Directions for this task:
According to the Seq2Seq text below, which paradigm did the Sequence-to-Sequence model pioneer? Please answer in a few words.

Extracted text:
☆ ☆ ☆
Seq2Seq

The Sequence-to-Sequence model was independently proposed by Sutskever et al. (2014) and Cho et al. (2014). It was the first neural network architecture to successfully handle the variable-length input → variable-length output problem. It pioneered the Encoder-Decoder paradigm, which was later inherited and greatly advanced by the Transformer.

Why Do We Need Seq2Seq?
☆ ☆ ☆
Entries supplied:
gas-phase reaction InH3(OMe2) → InH3 + Me2O by a collision-limit estimate on CCSD(T)//PBE0-D3(BJ) (remark: not checked against measurements) -> maximum possible log10 k∞ at 200 °C, k∞ in s⁻¹ 9.8, maximum possible log10 k∞ at 300 °C, k∞ in s⁻¹ 10.9, maximum possible log10 k∞ at 400 °C, k∞ in s⁻¹ 11.7
antipolar orthorhombic ZrO<sub>2</sub> (space group Pbca) in which gadolinium and silicon substitute for 6.25% and 3.12% of the cations, respectively, and 1.56% of the oxygen sites are left empty to compensate, stress-free, one quasi-random Zr29Gd2SiO63 cell by LDA (remark: not checked against measurements) -> E − E_Pca2_1 -4.3 meV per formula unit
InGaZnO4 in P2/m, Ag on Ga's site, Ga and Zn ordered in rows, charge +1, spin 1/2, about Cs symmetry, nucleus: In with 6 O at 2.13 to 2.23 Å, 4.86 Å from the atom with the most spin, mean of 2 alike by DD-PBE0 on HSE06 geometries -> Voronoi spin population of the atom 0.000 electrons
amorphous phase of In-Ga-Zn-O with 1:3:2 cation stoichiometry, O atom (neighbours Ga at 1.83 Å (which has 4 O), Ga at 1.83 Å (5 O), Zn at 1.89 Å (4 O)), defect-free, quenched sample 4, 1 eV broadening, energy scale calibrated to ZnO's measured peak by r2SCAN with half a core hole (remark: not checked against measurements; a learned potential made the glass) -> O K-edge absorption cross section at the 1st of 2 peaks 1.38 Mb, maximum cross-section σ<sub>max</sub> of O K-edge absorption peak 2 of 2 0.89 Mb
monoclinic HfO2 in P21/c, Te on O's site, on the O site with 3 Hf neighbours at a mean 2.08 Å, net spin 1 μB at charge +1 and 0 μB at charge 0 by DD-r2SCAN (remark: it has rearranged away from the named sites; one charge is never the lowest (negative U); the host also self-traps holes; such barriers missed their lab check, and real ones can be far lower) -> E<sub>b</sub> (Marcus), hole capture, q = 0 0.93 eV
the gas-phase dissociative ionization e⁻ + BH(NH2) → B(NH2)⁺ + H + 2 e⁻ by PBE0-D3(BJ)//ωB97X-D3(BJ) (remark: not checked against measurements) -> thermodynamic threshold energy at 0 K 11.92 eV
MoF<sub>6</sub>/RuO<sub>2</sub>(110) adsorption system with a bare substrate, coverage 0.85 per nm², intact by vdW-DF2 (remark: the same calculation in r2SCAN+rVV10 missed its lab check; at best metastable, as a reacted form is lower in r2SCAN+rVV10) -> E<sub>ad</sub> (negative values indicate attraction to the surface) -1.73 eV
amorphous Si<sub>3</sub>N<sub>4</sub> surface with 4.3 NH<sub>2</sub> and 4.3 NH groups per nm², O atom (in C5HF6O2, which has no bond to the surface; bonded to C; accepting an H bond from N; one of 2 alike) of reacted hexafluoroacetylacetone (enol) (split into C5HF6O2 (with no bond to the surface) and H (on N)), coverage 0.86 per nm² by r2SCAN+rVV10 (remark: one small patch, and a learned potential made the glass; the surface is metastable, as it has a lower form; other products may be lower) -> length of the O–C bond 1.24 Å, H-bond distance as acceptor, measured to the H on the donor N 2.17 Å, height h above the top non-H atom of the adsorbate-free slab 0.4 Å
amorphous phase of In-Ga-Zn-O with 2:1:1 cation stoichiometry, O atom (neighbours Zn at 2.04 Å (which has 4 O), In at 2.18 Å (5 O), In at 2.20 Å (5 O), In at 2.25 Å (6 O)), defect-free, quenched sample 3, 1 eV broadening, energy scale calibrated to ZnO's measured peak by r2SCAN with half a core hole (remark: such values missed their lab check; a learned potential made the glass) -> oxygen K-edge photoabsorption onset (defined by σ reaching 0.25 Mb) 531.51 eV, intensity-weighted mean energy of the O K-edge absorption (528–548 eV) 538.27 eV, oxygen K-edge absorption peak energy (1st of 2 peaks) 533.7 eV, O K-edge absorption peak energy (2nd of 2 peaks) 538.4 eV
Sn⁺ + NH<sub>2</sub> + 2e⁻ product channel in the electron ionization of gas-phase Sn(NH<sub>2</sub>) by ωB97M-V//ωB97X-D3(BJ) (remark: not checked against measurements) -> thermodynamic threshold energy at 0 K 10.06 eV
clean Mo(110) surface, reaction [C5H7O2]* + Mo(PhEt)2 → [C5H7O2]Mo(PhEt)* + PhEt (Mo(PhEt)2 = bis(ethylbenzene)molybdenum) at a full inhibitor layer of acetylacetone (enol) (bound by Hacac → C5H7O2* + ½ H2; 3.3 per nm²), less one molecule per cell,, 1.54 nm² cell, gas at 10 Pa by transition-state theory on optB88-vdW//r2SCAN+rVV10 (remark: not checked against measurements; an upper limit; from a constrained structure, not a true saddle; with estimated vibrations) -> log10 of the first-order rate constant for reaction of the adsorbed species, in s⁻¹, at 250 °C -4.3
gas-phase reaction Nb(NtBu)(NEt2)3 → Nb(NtBu)(NHEt)(NEt2)2 + C2H4 by r2SCAN-D4//PBE0-D3(BJ) (remark: not checked against measurements) -> heat of reaction at 298 K (ΔH, negative if exothermic) 83.7 kJ mol⁻¹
☆ ☆ ☆
Answer space:
The Encoder-Decoder paradigm